Into the Presence
Razor & Tie
It is really difficult for me to NOT like records. Artists and their teams put so much time and effort into the art of making an album that it is easy to fall in love with the music. As for Tim Alexander (Primus, A Perfect Circle) and Luis Carlos Maldonado’s new project, Into the Presence– their attempt did not grab me.

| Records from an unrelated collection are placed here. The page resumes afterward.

144
Lattice="11.6765 -6.7414 0 0 13.4829 0 1.9461 1.1236 19.1006" pbc="T T T"
Ga 11.681 -2.28 0.314
Ga 9.718 1.068 0.346
Ga 1.951 7.793 0.343
Ga 3.957 -2.221 0.41
Ga 7.779 -2.245 0.377
Ga 2.008 1.143 0.416
Ga 5.855 1.142 0.379
Ga 3.9 4.496 0.401
Ga 7.716 4.532 0.407
Ga 11.68 4.481 0.447
Ga 5.828 7.885 0.397
Ga 9.673 7.906 0.404
P 7.756 -2.263 2.744
As 11.681 -2.282 2.746
P 1.966 1.105 2.784
P 5.826 1.135 2.751
As 9.702 1.139 2.776
P 3.919 4.486 2.778
P 7.754 4.517 2.767
P 11.681 4.508 2.797
As 1.968 7.869 2.779
P 5.853 7.874 2.772
P 9.711 7.865 2.768
P 3.91 11.249 2.773
Ga 5.842 -1.108 3.52
Ga 9.715 5.617 3.506
Ga 11.678 -4.565 3.569
Ga 9.676 -1.161 3.553
Ga 3.898 2.242 3.563
Ga 7.715 2.292 3.582
Ga 11.675 2.295 3.626
Ga 1.99 5.583 3.607
Ga 5.839 5.64 3.577
Ga 3.955 9.025 3.589
Ga 7.781 8.993 3.569
Ga 1.961 12.349 3.568
P 11.694 -4.5 5.946
P 3.894 2.257 5.94
As 5.828 -1.121 5.967
As 9.74 -1.129 5.989
P 7.767 2.275 5.965
P 11.688 2.251 6
P 1.958 5.615 5.974
P 5.83 5.633 5.958
As 9.731 5.612 5.951
P 3.892 8.979 5.972
P 7.773 8.983 5.952
P 1.947 12.344 5.951
Ga 1.954 1.109 6.703
Ga 3.894 4.5 6.705
Ga 9.734 7.916 6.73
Ga 7.781 -2.304 6.817
Ga 11.738 -2.28 6.784
Ga 5.838 1.18 6.775
Ga 9.717 1.184 6.789
Ga 7.737 4.488 6.782
Ga 11.721 4.478 6.797
Ga 1.951 7.852 6.766
Ga 5.84 7.869 6.767
Ga 3.843 11.205 6.782
As 1.949 1.111 9.149
P 5.875 1.117 9.146
As 3.9 4.516 9.145
P 5.839 7.885 9.149
P 7.777 -2.252 9.183
P 11.665 -2.221 9.166
P 9.72 1.131 9.169
P 7.802 4.473 9.159
P 11.685 4.466 9.178
P 1.937 7.88 9.153
As 9.716 7.875 9.173
P 3.88 11.213 9.157
Ga 5.826 -1.13 9.896
Ga 3.96 2.219 9.935
Ga 5.906 5.652 9.922
Ga 3.891 8.975 9.942
Ga 11.677 -4.43 10
Ga 9.714 -1.114 9.953
Ga 7.788 2.243 9.973
Ga 11.665 2.232 9.952
Ga 9.742 5.565 9.969
Ga 1.898 5.661 9.963
Ga 7.731 9.016 9.998
Ga 1.945 12.303 9.982
As 5.844 -1.143 12.335
P 9.739 -1.119 12.334
P 7.816 2.243 12.346
P 11.661 2.24 12.321
P 9.745 5.609 12.342
P 1.905 5.651 12.324
P 3.887 8.986 12.309
P 1.922 12.345 12.343
P 11.653 -4.478 12.354
As 3.892 2.245 12.355
As 5.867 5.63 12.35
P 7.796 8.987 12.362
Ga 9.719 -3.351 13.14
Ga 11.657 0.014 13.135
Ga 1.895 3.422 13.098
Ga 9.74 3.374 13.134
Ga 11.67 6.749 13.113
Ga 3.841 6.761 13.092
Ga 1.933 10.094 13.059
Ga 3.844 -0.042 13.168
Ga 7.831 0.017 13.153
Ga 5.899 3.34 13.186
Ga 7.853 6.769 13.168
Ga 5.841 10.042 13.155
P 9.707 -3.368 15.515
P 3.908 -0.004 15.522
P 7.787 0 15.523
P 11.631 -0.002 15.512
P 5.883 3.348 15.546
As 1.932 3.371 15.525
P 9.707 3.366 15.505
As 3.904 6.739 15.526
P 7.818 6.746 15.536
P 11.648 6.756 15.484
As 1.933 10.109 15.487
P 5.866 10.107 15.518
Ga 7.786 -2.238 16.307
Ga 11.608 -2.226 16.325
Ga 1.936 1.055 16.278
Ga 5.853 1.114 16.323
Ga 9.712 1.131 16.311
Ga 3.959 4.449 16.344
Ga 7.797 4.503 16.321
Ga 11.617 4.532 16.252
Ga 1.885 7.828 16.334
Ga 5.9 7.889 16.334
Ga 9.736 7.884 16.325
Ga 3.94 11.248 16.268
P 7.799 -2.244 18.686
P 11.65 -2.234 18.685
As 1.945 1.141 18.712
P 5.871 1.131 18.701
P 9.714 1.111 18.681
P 3.926 4.489 18.705
P 7.772 4.502 18.693
As 11.642 4.501 18.684
P 1.934 7.829 18.682
P 5.866 7.849 18.7
P 9.706 7.889 18.701
As 3.926 11.226 18.692

The alloy (18 As, 72 Ga and 54 P atoms), relaxed in r2SCAN:
144
Lattice="11.6765 -6.7414 0 0 13.4829 0 -1.9461 1.1236 19.1003" pbc="T T T"
Ga 9.716 1.071 0.346
Ga 0.003 4.462 0.323
Ga 1.947 7.791 0.341
Ga 9.672 -5.578 0.403
Ga 3.953 -2.219 0.409
Ga 7.775 -2.245 0.372
Ga 2.009 1.143 0.416
Ga 5.852 1.144 0.381
Ga 3.898 4.493 0.396
Ga 7.714 4.531 0.407
Ga 5.827 7.883 0.398
Ga 0.004 11.225 0.451
P 7.754 -2.262 2.737
P 3.909 -2.229 2.771
P 1.973 1.104 2.784
P 5.824 1.138 2.756
As 9.7 1.144 2.775
As 0.009 4.459 2.758
P 3.922 4.479 2.772
P 7.753 4.513 2.767
As 1.968 7.867 2.775
P 5.854 7.87 2.773
P 9.713 7.864 2.766
P 0.008 11.252 2.802
Ga 9.671 -1.158 3.544
Ga 5.842 -1.105 3.518
Ga 9.711 5.615 3.506
Ga 7.784 -4.486 3.562
Ga 1.965 -1.129 3.58
Ga 0.009 2.166 3.568
Ga 3.896 2.244 3.578
Ga 7.713 2.291 3.591
Ga 2.007 5.582 3.609
Ga 5.835 5.631 3.576
Ga -0.001 9.035 3.623
Ga 3.953 9.029 3.576
P 0.029 2.224 5.942
As 9.722 5.61 5.949
P 7.774 8.991 5.943
As 5.827 -1.116 5.965
As 9.729 -1.124 5.976
P 3.892 2.26 5.963
P 7.759 2.274 5.978
P 1.986 5.614 5.976
P 5.823 5.619 5.957
P 0.013 8.991 5.995
P 3.89 8.985 5.954
P 1.953 12.35 5.968
Ga 9.731 -5.567 6.719
Ga 0.065 4.463 6.708
Ga 5.835 7.862 6.716
Ga 7.773 -2.298 6.819
Ga 1.966 1.111 6.754
Ga 5.829 1.175 6.798
Ga 9.717 1.188 6.787
Ga 3.906 4.491 6.772
Ga 7.728 4.49 6.796
Ga 1.958 7.857 6.757
Ga 0.039 11.219 6.785
Ga 3.854 11.203 6.785
P 1.988 1.106 9.133
As 0.014 4.511 9.146
P 1.947 7.882 9.142
As 9.729 -5.616 9.159
P 7.754 -2.225 9.19
P 5.83 1.126 9.175
P 9.714 1.155 9.166
P 3.922 4.47 9.153
P 7.774 4.466 9.177
As 5.824 7.864 9.164
P 0.003 11.219 9.159
P 3.88 11.236 9.163
Ga 0.076 2.216 9.934
Ga 2.021 5.648 9.915
Ga 0.004 8.98 9.942
Ga 1.941 12.354 9.909
Ga 7.774 -4.434 10.012
Ga 5.809 -1.113 9.962
Ga 9.68 -1.078 9.95
Ga 3.896 2.239 9.966
Ga 7.764 2.238 9.964
Ga 5.846 5.565 9.988
Ga 9.725 5.564 9.959
Ga 3.84 9.018 9.981
P 5.84 -1.119 12.341
P 9.688 -1.09 12.315
P 3.921 2.243 12.342
P 7.766 2.242 12.33
As 1.977 5.63 12.345
P 9.705 5.603 12.329
P -0.004 8.988 12.309
As 1.954 12.34 12.344
As 0.003 2.243 12.354
P 5.851 5.61 12.354
P 3.904 8.989 12.351
P 7.756 9.002 12.362
Ga 5.823 -3.352 13.143
Ga 9.68 -3.32 13.092
Ga 7.764 0.012 13.134
Ga 5.844 3.374 13.138
Ga 9.718 3.355 13.058
Ga 7.78 6.746 13.115
Ga -0.051 6.76 13.086
Ga 3.938 0.021 13.16
Ga 2.008 3.341 13.185
Ga 3.958 6.773 13.168
Ga 1.951 10.041 13.154
Ga -0.051 13.439 13.165
As 9.72 -3.37 15.521
P 0.018 -0.005 15.52
P 3.898 0.001 15.528
P 7.741 -0.002 15.511
P 1.993 3.349 15.545
P 5.818 3.366 15.508
As 9.721 3.368 15.486
As 0.015 6.738 15.522
P 3.927 6.748 15.536
P 7.761 6.755 15.485
P 1.977 10.106 15.518
P 5.816 10.115 15.518
Ga 3.894 -2.239 16.309
Ga 7.719 -2.226 16.325
Ga 1.962 1.115 16.321
Ga 5.822 1.132 16.314
Ga 9.672 1.085 16.332
Ga 0.067 4.449 16.343
Ga 3.906 4.504 16.32
Ga 7.728 4.532 16.253
Ga 9.724 7.797 16.278
Ga 2.009 7.888 16.335
Ga 5.846 7.883 16.324
Ga 0.05 11.248 16.267
As 9.728 -5.599 18.713
P 3.902 -2.245 18.686
P 7.757 -2.234 18.686
P 1.977 1.133 18.698
P 5.819 1.113 18.683
P 9.714 1.086 18.682
P 0.03 4.489 18.703
P 3.878 4.502 18.691
As 7.75 4.503 18.685
P 1.97 7.847 18.7
P 5.812 7.887 18.701
As 0.031 11.225 18.692

The alloy (18 As, 72 Ga and 54 P atoms), relaxed in r2SCAN:
144
Lattice="11.6765 -6.7414 0 0 13.4829 0 0 -2.2472 19.1" pbc="T T T"
Ga 9.716 1.065 0.342
Ga 0.005 4.459 0.32
Ga 1.952 7.788 0.345
Ga 9.672 -5.575 0.399
Ga 3.956 -2.225 0.407
Ga 7.779 -2.249 0.379
Ga 2.007 1.146 0.42
Ga 5.851 1.142 0.378
Ga 3.898 4.492 0.396
Ga 7.714 4.53 0.409
Ga 5.83 7.884 0.399
Ga 0.002 11.221 0.448
P 7.759 -2.267 2.747
P 5.824 1.137 2.749
P 9.71 -5.61 2.761
P 3.914 -2.235 2.768
P 1.967 1.113 2.79
As 9.7 1.136 2.769
As 0.007 4.459 2.755
P 3.917 4.483 2.772
P 7.75 4.517 2.77
As 1.971 7.864 2.781
P 5.856 7.876 2.776
P 0.005 11.252 2.797
Ga 5.845 -1.106 3.512
Ga 9.711 5.63 3.496
Ga 11.672 -4.568 3.58
Ga 7.785 -4.493 3.583
Ga 9.677 -1.162 3.557
Ga 1.969 -1.129 3.557
Ga 3.901 2.249 3.576
Ga 7.716 2.287 3.579
Ga 11.674 2.288 3.613
Ga 1.997 5.577 3.617
Ga 5.828 5.64 3.572
Ga 3.956 9.024 3.591
P 1.961 -1.132 5.935
As 9.723 5.633 5.937
P 7.776 -4.504 5.972
As 5.834 -1.117 5.957
As 9.738 -1.131 5.995
P 0.008 2.236 5.96
P 3.9 2.266 5.959
P 7.766 2.267 5.961
P 1.969 5.605 5.987
P 5.811 5.634 5.951
P 0.01 8.982 5.981
P 3.894 8.975 5.975
Ga 1.956 1.115 6.699
Ga 7.725 4.492 6.728
Ga 0.042 11.221 6.719
Ga 9.731 -5.566 6.792
Ga 3.856 -2.275 6.768
Ga 7.774 -2.302 6.823
Ga 5.84 1.174 6.787
Ga 9.719 1.184 6.792
Ga 0.062 4.46 6.784
Ga 3.9 4.502 6.769
Ga 1.947 7.848 6.76
Ga 5.84 7.859 6.774
P 3.922 -2.268 9.141
As 1.954 1.144 9.141
P 3.897 4.512 9.15
P 1.943 7.844 9.144
P 9.706 -5.573 9.172
P 7.774 -2.262 9.191
P 5.864 1.109 9.163
P 9.726 1.106 9.175
P 0.001 4.506 9.164
As 7.761 4.495 9.171
P 5.836 7.87 9.157
As 0.006 11.228 9.158
Ga 2.017 -1.152 9.938
Ga 9.72 -1.138 9.94
Ga 3.961 2.28 9.921
Ga 1.953 5.608 9.942
Ga 3.884 8.977 9.9
Ga 7.76 -4.49 9.983
Ga 11.629 -4.452 9.969
Ga 5.838 -1.133 9.957
Ga 7.793 2.197 9.994
Ga 5.785 5.654 9.987
Ga 9.723 5.688 9.982
Ga 0 8.932 9.972
P 11.635 -4.464 12.328
P 5.867 -1.129 12.337
P 9.715 -1.13 12.314
P 11.654 2.23 12.336
As 3.92 2.258 12.349
P 1.942 5.618 12.309
P 9.704 5.635 12.341
As 3.9 8.965 12.338
P 7.788 -4.494 12.354
As 1.948 -1.126 12.358
P 7.799 2.239 12.357
P 5.849 5.621 12.355
Ga 11.623 -6.694 13.095
Ga 9.711 -3.355 13.134
Ga 7.792 0 13.132
Ga 11.663 -0.018 13.058
Ga 1.896 3.392 13.09
Ga 9.728 3.381 13.11
Ga 7.773 6.756 13.145
Ga 5.881 -3.35 13.157
Ga 3.955 -0.031 13.186
Ga 5.904 3.404 13.166
Ga 3.896 6.671 13.158
Ga 1.898 10.068 13.165
As 11.663 -6.74 15.523
P 5.84 -3.367 15.526
P 9.686 -3.367 15.511
P 3.939 -0.02 15.546
P 7.762 -0.005 15.504
As 11.664 -0.002 15.486
As 1.961 3.372 15.524
P 5.873 3.38 15.535
P 9.706 3.39 15.482
P 3.921 6.738 15.521
P 7.763 6.745 15.518
P 1.963 10.109 15.52
Ga 9.671 1.164 16.249
Ga 9.665 -5.593 16.323
Ga 3.905 -2.255 16.324
Ga 11.618 -2.284 16.335
Ga 7.765 -2.239 16.313
Ga 2.013 1.08 16.34
Ga 5.852 1.135 16.318
Ga 11.669 4.428 16.28
Ga 3.956 4.519 16.337
Ga 7.792 4.514 16.326
Ga 1.994 7.878 16.269
Ga 5.841 7.875 16.307
P 9.705 -5.604 18.683
P 7.765 -2.264 18.683
P 11.664 -2.288 18.684
P 3.921 -2.241 18.702
P 1.977 1.117 18.701
P 5.825 1.13 18.69
As 9.694 1.128 18.682
P 3.921 4.475 18.702
P 7.76 4.515 18.702
As 11.675 4.51 18.714
As 1.977 7.85 18.693
P 5.853 7.865 18.685

The alloy (18 As, 72 Ga and 54 P atoms), relaxed in r2SCAN:
144
Lattice="11.6765 -6.7414 0 0 13.4829 0 -1.9461 1.1236 19.1001" pbc="T T T"
Ga 0.005 4.462 0.323
Ga 1.952 7.795 0.348
Ga 9.671 -5.579 0.402
Ga 3.958 -2.222 0.41
Ga 7.779 -2.246 0.383
Ga 2.008 1.144 0.418
Ga 5.855 1.142 0.379
Ga 9.719 1.07 0.356
Ga 3.897 4.491 0.399
Ga 7.712 4.528 0.409
Ga 5.829 7.882 0.403
Ga 0.009 11.222 0.451
P 7.757 -2.263 2.749
P 3.914 -2.231 2.771
P 1.963 1.111 2.788
P 5.826 1.138 2.753
As 9.702 1.144 2.786
As 0.007 4.462 2.758
P 3.911 4.481 2.775
P 7.743 4.512 2.77
As 1.971 7.877 2.783
P 5.854 7.87 2.779
P 9.705 7.863 2.765
P 0.012 11.254 2.801
Ga 5.845 -1.103 3.514
Ga 9.708 5.611 3.49
Ga 7.781 -4.492 3.571
Ga 9.677 -1.158 3.552
Ga 1.973 -1.124 3.567
Ga -0.009 2.172 3.566
Ga 3.896 2.241 3.566
Ga 7.713 2.289 3.592
Ga 1.997 5.592 3.604
Ga 5.824 5.631 3.572
Ga 0.002 9.041 3.624
Ga 3.962 9.03 3.587
P 1.967 -1.129 5.938
As 5.831 -1.119 5.948
P 0.003 2.237 5.929
P 3.899 2.258 5.934
P 5.811 5.614 5.941
As 9.719 5.605 5.917
P 7.771 8.984 5.944
As 9.736 -1.131 5.976
P 7.762 2.274 5.969
P 1.974 5.62 5.959
P 0.019 9 5.984
P 3.902 8.986 5.958
Ga 0.043 0.007 6.688
Ga 1.95 3.37 6.675
Ga 3.899 6.746 6.747
Ga 7.728 6.754 6.706
Ga 9.724 -3.437 6.774
Ga 3.854 0.037 6.762
Ga 7.774 0.06 6.797
Ga 9.728 3.324 6.781
Ga 5.823 3.385 6.77
Ga 0.061 6.763 6.756
Ga 1.967 10.119 6.755
Ga 5.839 10.071 6.783
P 3.92 -0.003 9.143
As 1.961 3.376 9.116
P 0 6.763 9.134
P 3.896 6.763 9.13
P 1.972 10.093 9.136
As 0.011 13.458 9.123
P 5.833 -3.357 9.162
P 9.702 -3.351 9.15
P 7.777 0.015 9.165
P 9.726 3.332 9.162
P 5.834 3.361 9.157
As 7.752 6.743 9.152
Ga 2.013 -1.157 9.918
Ga 5.846 -1.12 9.948
Ga 9.729 -1.099 9.92
Ga -0.047 2.271 9.925
Ga 1.952 5.68 9.9
Ga 0.017 8.993 9.935
Ga 7.768 -4.441 9.978
Ga 3.931 2.211 9.976
Ga 7.773 2.244 9.958
Ga 5.77 5.588 9.976
Ga 9.721 5.556 9.966
Ga 3.908 8.986 9.954
P 7.758 -4.479 12.348
P 5.849 -1.122 12.34
P 9.696 -1.094 12.305
P 7.766 2.248 12.334
As 1.967 5.632 12.342
P 9.701 5.603 12.341
P 0 8.99 12.313
P 3.917 8.982 12.341
As -0.017 2.25 12.356
P 3.928 2.235 12.357
P 5.838 5.612 12.354
As 1.968 12.332 12.358
Ga 5.829 -3.355 13.144
Ga 9.67 -3.315 13.107
Ga 7.772 0.012 13.129
Ga 5.843 3.377 13.148
Ga 9.72 3.356 13.067
Ga -0.054 6.762 13.096
Ga 7.772 6.75 13.114
Ga 3.949 0.015 13.174
Ga 2.001 3.34 13.175
Ga 3.951 6.773 13.174
Ga 1.962 10.032 13.156
Ga -0.049 13.44 13.159
As 9.712 -3.368 15.532
P 0.018 -0.002 15.515
P 3.901 0 15.539
P 7.744 -0.001 15.509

Alexander F. Remington at The Washington Post called their self-titled album, “superlative progressive rock and one of the best rock albums of the year.” “Progressive”- I hate that term. What does that mean anymore? There is “progressive rock,” as in the genre that budded from the late ‘60s, but according to the prog-rock gods, ITP does not fit that definition. (I hate defining genres too.) It is also used in context of innovation, but it should be a given that
all good music is supposed to be perpetually evolving, adventurous…progressive. It is the silly magic word bands use to convince their fans (and themselves) that their music is genuine and forward thinking. The truth is, only a handful of acts today are truly progressive.
This is not to say that their music is a load of crap. In fact, I do enjoy the chorus of “Broken Words” and the stop-time groove of “The Garden.” Alexander’s drumming is solid as usual. Maldonado also has a killer voice, but we’ve heard it all before.
They pride themselves on having recorded the whole album on tape instead of going digital. This seems to be a selling point of the album. Only the gear heads care about that kind of stuff. Most people under 24 don’t even know what a tape machine looks like anymore. So as much as I find distaste for this album, I still appreciated their musical efforts…I just wasn’t in love.